YOUR OBJECTIVE:
Using the post on election polls, give short answers to the following:
(a) What does the writer name as their main goal?
(b) Which commenter is singled out by name?
(c) According to the commenter's quoted words, what does the more recent Rasmussen sample show about the race in OH?

All of this was profoundly frustrating to me because the positions being taken were the stuff of alternative realities founded on fantasies and preferences rather than empirics and sound thinking.  And I would underscore:  I would have been similarly frustrated had Romney been up in the polls and Democrats been feverishly unskewing the samples.

Of course, those who thought the polls were wrong thought I was upset because of what they assumed was my preference in the election.  However, as I noted in one of the comment threads:  I am not a cheerleader (and I am certainly not a partisan pundit seeking to boost my side).  So while yes, I have preferences, my main goal is understanding.  As I have noted on multiple occasions:  I would far rather be correct in my analysis than to have my preference come to pass.*

(So here’s the petty part that you came for).

One commenter in particular, one Smooth Jazz, harangued we incessantly in these posts.  He assured me that Nate Silver was a “hack” (he had to be dontcha know, because he works for the New York Times!):

Nate Silver is a left wing hack, whose complex model puts more weight on a month old PPP or Marist OH model that showing Obama up 10 with a goofy and outrageous partisan split, compared to a more recent Rasmussen sample that shows the race in OH tied because he prefers the more partisan left leaning pollsters such as PPP and Marist compared to Rasmussen. ANY model is susceptible to “garbage in, garbage out” so spare us the propaganda.

EXTRACTED ENTRIES:
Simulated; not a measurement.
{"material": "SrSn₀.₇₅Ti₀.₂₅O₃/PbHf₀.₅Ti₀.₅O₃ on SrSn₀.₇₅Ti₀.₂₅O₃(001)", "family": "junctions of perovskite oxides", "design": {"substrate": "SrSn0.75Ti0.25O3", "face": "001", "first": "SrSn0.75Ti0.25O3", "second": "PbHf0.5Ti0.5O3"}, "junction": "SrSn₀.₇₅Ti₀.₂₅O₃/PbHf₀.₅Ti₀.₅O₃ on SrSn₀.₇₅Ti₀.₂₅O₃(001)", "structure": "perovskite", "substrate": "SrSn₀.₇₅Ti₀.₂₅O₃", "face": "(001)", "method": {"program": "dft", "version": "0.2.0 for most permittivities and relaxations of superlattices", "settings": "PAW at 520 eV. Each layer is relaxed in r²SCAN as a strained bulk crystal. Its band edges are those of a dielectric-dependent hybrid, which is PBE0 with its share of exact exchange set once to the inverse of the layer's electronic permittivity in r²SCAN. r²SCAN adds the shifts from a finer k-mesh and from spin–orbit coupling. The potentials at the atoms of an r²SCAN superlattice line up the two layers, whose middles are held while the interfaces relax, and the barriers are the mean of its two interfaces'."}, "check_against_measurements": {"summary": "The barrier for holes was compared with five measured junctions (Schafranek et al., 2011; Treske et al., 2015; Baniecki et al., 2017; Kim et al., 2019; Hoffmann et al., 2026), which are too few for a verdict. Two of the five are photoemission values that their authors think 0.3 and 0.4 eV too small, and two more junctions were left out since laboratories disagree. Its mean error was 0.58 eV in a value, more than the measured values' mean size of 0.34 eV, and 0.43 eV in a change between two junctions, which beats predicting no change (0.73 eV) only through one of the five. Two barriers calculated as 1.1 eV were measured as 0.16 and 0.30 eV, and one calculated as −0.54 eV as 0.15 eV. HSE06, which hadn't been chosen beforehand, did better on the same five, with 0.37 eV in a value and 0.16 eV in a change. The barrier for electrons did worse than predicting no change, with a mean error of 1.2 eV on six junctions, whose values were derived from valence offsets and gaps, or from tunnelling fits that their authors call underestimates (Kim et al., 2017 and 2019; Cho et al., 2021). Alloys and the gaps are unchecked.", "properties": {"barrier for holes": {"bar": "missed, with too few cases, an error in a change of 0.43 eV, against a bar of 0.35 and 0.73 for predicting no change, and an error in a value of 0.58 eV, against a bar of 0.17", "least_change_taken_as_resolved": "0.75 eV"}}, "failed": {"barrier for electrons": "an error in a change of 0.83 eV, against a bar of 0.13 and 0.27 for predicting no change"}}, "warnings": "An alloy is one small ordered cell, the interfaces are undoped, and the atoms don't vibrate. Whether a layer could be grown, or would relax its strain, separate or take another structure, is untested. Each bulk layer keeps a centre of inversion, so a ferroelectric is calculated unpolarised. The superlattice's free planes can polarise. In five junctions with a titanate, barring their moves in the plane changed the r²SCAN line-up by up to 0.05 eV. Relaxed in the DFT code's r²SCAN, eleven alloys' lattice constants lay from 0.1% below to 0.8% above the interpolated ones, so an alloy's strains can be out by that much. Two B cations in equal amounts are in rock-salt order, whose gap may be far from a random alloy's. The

* * *

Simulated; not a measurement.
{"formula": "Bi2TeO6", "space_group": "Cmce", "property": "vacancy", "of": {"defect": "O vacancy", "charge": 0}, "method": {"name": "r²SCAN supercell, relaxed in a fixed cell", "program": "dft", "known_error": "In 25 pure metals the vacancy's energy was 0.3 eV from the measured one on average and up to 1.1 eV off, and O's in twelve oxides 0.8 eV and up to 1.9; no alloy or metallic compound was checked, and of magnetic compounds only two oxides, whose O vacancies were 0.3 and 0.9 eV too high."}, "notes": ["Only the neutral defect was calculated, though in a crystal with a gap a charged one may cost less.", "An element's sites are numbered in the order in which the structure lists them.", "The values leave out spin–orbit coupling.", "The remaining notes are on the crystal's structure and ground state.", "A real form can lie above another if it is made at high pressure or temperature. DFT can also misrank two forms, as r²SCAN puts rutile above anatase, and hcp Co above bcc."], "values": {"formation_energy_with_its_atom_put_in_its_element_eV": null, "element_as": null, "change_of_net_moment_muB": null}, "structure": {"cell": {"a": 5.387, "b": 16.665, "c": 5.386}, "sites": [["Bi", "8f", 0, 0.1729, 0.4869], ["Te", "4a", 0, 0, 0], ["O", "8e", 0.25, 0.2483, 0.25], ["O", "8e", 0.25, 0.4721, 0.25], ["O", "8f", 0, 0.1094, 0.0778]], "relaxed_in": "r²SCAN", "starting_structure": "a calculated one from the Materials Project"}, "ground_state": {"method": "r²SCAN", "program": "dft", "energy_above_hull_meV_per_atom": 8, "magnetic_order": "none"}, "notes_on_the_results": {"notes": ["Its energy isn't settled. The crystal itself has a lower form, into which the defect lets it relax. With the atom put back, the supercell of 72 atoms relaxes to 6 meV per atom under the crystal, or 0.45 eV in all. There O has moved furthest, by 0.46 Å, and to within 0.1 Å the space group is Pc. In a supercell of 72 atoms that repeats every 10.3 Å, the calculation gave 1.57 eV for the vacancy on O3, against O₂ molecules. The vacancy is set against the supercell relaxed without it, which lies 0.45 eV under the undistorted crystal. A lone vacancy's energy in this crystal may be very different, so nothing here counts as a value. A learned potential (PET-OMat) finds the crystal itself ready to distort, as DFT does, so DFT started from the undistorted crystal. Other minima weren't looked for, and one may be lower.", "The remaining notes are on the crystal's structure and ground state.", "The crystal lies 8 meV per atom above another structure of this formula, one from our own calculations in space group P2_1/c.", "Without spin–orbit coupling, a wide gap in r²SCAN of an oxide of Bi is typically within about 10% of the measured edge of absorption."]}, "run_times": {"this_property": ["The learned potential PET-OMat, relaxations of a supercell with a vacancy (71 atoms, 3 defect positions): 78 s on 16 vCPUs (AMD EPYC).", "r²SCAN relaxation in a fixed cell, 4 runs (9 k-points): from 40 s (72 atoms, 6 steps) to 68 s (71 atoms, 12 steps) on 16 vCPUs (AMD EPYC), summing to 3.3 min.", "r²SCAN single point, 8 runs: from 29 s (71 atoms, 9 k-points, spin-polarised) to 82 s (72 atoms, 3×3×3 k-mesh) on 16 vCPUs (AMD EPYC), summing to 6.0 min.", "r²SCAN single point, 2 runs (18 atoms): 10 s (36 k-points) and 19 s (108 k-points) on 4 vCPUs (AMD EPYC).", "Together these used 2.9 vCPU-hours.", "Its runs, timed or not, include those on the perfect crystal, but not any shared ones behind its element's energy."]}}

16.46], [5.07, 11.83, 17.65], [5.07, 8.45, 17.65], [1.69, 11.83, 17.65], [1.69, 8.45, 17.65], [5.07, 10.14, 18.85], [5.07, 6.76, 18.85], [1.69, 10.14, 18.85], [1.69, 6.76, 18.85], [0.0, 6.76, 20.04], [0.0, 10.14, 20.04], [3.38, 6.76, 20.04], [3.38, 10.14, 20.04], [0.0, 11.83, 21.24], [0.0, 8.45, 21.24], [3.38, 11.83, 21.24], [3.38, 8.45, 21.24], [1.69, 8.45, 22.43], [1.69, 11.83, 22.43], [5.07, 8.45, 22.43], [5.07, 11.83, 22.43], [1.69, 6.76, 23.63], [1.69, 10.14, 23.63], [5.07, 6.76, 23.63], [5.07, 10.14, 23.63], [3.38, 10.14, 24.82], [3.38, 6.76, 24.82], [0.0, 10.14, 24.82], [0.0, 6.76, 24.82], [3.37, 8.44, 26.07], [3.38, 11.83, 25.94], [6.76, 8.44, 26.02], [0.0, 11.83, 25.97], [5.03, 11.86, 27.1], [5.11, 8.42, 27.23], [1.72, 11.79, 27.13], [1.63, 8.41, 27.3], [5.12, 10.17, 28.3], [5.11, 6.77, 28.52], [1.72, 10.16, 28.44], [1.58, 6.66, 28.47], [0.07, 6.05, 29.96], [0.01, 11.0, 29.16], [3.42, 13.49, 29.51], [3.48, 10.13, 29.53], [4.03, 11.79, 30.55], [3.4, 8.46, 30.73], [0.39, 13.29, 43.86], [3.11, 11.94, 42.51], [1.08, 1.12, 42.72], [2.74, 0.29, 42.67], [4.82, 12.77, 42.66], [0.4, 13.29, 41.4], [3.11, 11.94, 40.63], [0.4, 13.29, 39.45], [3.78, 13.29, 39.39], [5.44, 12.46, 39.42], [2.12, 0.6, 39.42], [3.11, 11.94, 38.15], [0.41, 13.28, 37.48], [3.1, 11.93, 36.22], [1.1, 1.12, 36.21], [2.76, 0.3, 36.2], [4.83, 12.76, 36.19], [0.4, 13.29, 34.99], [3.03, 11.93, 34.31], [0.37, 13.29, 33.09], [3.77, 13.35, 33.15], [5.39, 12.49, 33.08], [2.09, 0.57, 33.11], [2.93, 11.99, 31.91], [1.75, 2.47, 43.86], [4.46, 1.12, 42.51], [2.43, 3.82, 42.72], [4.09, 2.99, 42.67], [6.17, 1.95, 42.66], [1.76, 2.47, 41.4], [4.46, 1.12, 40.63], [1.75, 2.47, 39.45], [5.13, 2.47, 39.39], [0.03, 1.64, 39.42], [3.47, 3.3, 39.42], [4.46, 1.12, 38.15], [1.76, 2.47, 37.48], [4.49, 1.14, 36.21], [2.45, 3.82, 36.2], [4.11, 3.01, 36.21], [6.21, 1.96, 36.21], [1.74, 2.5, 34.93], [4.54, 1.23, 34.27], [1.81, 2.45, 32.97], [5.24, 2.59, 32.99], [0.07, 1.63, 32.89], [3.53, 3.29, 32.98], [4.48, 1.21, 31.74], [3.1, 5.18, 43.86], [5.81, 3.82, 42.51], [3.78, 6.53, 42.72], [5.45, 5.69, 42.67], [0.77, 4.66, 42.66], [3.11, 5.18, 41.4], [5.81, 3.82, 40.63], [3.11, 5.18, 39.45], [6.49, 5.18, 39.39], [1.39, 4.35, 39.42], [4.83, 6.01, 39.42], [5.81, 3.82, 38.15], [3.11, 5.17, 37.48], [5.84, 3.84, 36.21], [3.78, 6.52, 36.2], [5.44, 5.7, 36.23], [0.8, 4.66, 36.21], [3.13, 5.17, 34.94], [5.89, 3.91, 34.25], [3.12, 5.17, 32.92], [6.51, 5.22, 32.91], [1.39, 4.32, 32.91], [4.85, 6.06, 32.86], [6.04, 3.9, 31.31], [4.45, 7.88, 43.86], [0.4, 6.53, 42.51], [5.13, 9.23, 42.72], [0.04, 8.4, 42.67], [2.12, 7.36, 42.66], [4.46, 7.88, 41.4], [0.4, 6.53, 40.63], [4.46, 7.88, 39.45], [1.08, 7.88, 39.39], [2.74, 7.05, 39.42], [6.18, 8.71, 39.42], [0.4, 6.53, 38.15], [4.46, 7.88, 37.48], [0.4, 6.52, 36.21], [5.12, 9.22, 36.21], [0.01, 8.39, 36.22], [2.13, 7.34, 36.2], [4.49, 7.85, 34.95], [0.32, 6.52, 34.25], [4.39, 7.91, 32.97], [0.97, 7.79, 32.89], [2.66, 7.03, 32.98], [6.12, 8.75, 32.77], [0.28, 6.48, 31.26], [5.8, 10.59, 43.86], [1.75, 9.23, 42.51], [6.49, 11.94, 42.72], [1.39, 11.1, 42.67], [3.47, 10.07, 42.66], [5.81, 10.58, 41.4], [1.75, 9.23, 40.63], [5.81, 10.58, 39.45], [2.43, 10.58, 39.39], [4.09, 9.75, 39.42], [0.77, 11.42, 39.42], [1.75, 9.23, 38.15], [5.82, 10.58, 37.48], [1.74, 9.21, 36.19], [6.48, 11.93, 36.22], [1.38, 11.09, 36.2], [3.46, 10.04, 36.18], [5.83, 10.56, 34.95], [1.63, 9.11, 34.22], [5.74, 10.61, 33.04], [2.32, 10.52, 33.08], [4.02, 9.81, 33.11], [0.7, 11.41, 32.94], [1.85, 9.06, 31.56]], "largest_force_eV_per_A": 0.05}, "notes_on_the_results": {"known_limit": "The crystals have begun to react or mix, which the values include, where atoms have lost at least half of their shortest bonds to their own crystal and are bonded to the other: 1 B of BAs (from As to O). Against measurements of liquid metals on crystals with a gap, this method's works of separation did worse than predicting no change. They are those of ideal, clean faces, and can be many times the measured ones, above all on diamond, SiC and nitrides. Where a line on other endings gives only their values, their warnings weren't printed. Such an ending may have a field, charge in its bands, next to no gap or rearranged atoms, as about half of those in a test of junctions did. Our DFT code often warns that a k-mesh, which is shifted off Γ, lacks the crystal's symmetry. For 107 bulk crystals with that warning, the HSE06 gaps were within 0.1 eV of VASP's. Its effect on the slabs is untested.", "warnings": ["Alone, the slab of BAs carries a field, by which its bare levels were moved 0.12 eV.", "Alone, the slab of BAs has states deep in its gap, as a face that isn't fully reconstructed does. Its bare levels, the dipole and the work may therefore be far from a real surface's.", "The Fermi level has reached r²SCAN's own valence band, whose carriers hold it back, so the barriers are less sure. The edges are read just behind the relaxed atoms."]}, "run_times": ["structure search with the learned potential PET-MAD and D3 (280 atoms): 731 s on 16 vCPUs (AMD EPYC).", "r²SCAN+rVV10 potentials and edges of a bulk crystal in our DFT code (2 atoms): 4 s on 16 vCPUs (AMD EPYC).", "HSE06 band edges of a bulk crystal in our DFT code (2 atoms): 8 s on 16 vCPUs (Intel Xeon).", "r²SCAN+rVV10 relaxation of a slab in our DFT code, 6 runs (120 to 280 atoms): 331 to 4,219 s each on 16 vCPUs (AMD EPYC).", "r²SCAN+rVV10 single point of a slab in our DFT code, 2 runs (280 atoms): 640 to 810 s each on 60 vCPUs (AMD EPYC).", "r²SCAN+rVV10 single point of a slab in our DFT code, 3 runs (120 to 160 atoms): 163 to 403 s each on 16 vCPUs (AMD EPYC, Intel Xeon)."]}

* * *

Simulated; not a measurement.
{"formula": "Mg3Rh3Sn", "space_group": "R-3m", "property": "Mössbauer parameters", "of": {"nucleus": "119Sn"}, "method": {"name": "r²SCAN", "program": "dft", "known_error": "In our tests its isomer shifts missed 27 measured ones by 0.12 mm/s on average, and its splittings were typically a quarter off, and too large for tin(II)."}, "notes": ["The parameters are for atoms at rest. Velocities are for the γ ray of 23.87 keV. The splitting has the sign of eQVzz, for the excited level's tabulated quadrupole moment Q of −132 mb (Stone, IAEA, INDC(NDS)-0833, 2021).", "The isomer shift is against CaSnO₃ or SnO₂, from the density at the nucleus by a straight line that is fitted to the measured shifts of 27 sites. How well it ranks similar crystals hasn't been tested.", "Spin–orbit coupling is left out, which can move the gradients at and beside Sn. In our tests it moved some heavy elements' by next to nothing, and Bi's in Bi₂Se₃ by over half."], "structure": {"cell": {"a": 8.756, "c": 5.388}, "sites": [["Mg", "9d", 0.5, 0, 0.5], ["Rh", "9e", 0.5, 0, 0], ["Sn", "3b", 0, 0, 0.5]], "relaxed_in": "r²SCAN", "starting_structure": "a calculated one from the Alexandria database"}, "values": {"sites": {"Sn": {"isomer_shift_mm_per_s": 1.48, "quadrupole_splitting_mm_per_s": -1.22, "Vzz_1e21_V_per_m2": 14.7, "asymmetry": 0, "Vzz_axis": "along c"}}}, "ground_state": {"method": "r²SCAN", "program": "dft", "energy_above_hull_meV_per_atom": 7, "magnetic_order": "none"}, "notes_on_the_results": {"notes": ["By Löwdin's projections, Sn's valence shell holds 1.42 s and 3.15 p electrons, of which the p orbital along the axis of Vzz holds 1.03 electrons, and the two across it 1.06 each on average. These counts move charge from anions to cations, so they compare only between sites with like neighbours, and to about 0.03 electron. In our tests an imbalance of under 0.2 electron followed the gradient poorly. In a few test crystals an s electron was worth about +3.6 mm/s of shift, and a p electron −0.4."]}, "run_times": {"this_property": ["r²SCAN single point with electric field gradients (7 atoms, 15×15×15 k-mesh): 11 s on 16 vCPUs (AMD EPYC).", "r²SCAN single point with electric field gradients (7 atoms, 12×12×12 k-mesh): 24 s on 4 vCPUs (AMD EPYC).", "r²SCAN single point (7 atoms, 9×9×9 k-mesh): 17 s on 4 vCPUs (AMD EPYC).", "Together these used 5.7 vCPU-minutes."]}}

COMPLETED TASK:
(a) Understanding.
(b) Smooth Jazz.
(c) That it is tied.